- [What the task requires]: List every MBA concentration that the text on graduate study for economics majors names.

The average LSAT score for economics majors was the highest of any academic discipline. That's probably because economics teaches you how to systematically analyze a problem. Law and economics is also a growing field and you can take a specialized course Law and Economics (EC 135) in the economics department at UVM. Read more information on pre-law at UVM and our partnership with Vermont Law School through which you can earn a law degree.

Public Policy Programs

Many economics majors go on to get a masters in public policy. It's usually a two-year program and economics is a strong component of any MPP program. Students programs can focus on a wide variety of problems and issues, both domestic and international. These programs provide you with the training to be able to work for a variety of government or non-profit organizations.

MBA Programs

Some economics majors go to graduate programs to obtain a masters degree in business administration. There are also two-year programs that provide you with training to work in a business environment in a variety concentrations including finance, marketing, advertising, accounting, organizational behavior and IT. Many top-ranked MBA programs prefer to accept students who have a few years of business experience. Read a list of MBA programs and other resources.

Economics Programs

There are many masters and doctoral programs in economics and agricultural economics throughout the country. With a two-year masters degree, you can work in a variety of settings including government, higher education, non-profits and business. A Ph.D. program takes on average 5-7 years to complete and requires a strong mathematics background as well as economics. For those considering a graduate degree in economics, you may want to prepare by taking a number of additional math courses, beyond Math 19, or getting a minor in mathematics.

Who Employs Economists?

- [Material provided]:
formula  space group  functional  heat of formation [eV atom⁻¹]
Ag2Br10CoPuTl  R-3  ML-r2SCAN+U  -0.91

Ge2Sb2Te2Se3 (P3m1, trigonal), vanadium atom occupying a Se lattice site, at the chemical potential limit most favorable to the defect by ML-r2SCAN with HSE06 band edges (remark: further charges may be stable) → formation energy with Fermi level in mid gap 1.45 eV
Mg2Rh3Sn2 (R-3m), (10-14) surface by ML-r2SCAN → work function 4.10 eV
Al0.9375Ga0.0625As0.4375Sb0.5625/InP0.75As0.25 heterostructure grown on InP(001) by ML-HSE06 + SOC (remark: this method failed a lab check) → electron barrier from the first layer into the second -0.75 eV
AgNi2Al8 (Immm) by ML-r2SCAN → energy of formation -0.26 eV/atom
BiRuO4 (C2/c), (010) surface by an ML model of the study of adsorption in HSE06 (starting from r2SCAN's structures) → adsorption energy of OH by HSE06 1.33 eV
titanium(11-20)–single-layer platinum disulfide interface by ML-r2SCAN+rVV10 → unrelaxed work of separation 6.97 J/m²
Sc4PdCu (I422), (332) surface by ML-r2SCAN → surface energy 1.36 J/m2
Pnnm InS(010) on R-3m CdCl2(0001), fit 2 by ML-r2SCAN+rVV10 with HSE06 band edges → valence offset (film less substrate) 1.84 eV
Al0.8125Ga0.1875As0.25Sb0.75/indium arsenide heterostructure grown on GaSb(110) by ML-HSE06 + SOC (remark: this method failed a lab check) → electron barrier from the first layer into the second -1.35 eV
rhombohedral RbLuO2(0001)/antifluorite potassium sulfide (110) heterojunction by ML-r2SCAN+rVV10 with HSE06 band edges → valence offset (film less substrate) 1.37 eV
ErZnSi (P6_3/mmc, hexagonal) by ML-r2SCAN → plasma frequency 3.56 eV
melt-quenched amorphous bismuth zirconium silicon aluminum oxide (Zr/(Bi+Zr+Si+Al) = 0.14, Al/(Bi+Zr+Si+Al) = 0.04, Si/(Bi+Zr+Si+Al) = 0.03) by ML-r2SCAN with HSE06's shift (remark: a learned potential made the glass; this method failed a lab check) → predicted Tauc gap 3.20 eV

- [Problem solution]: Finance, marketing, advertising, accounting, organizational behavior and IT.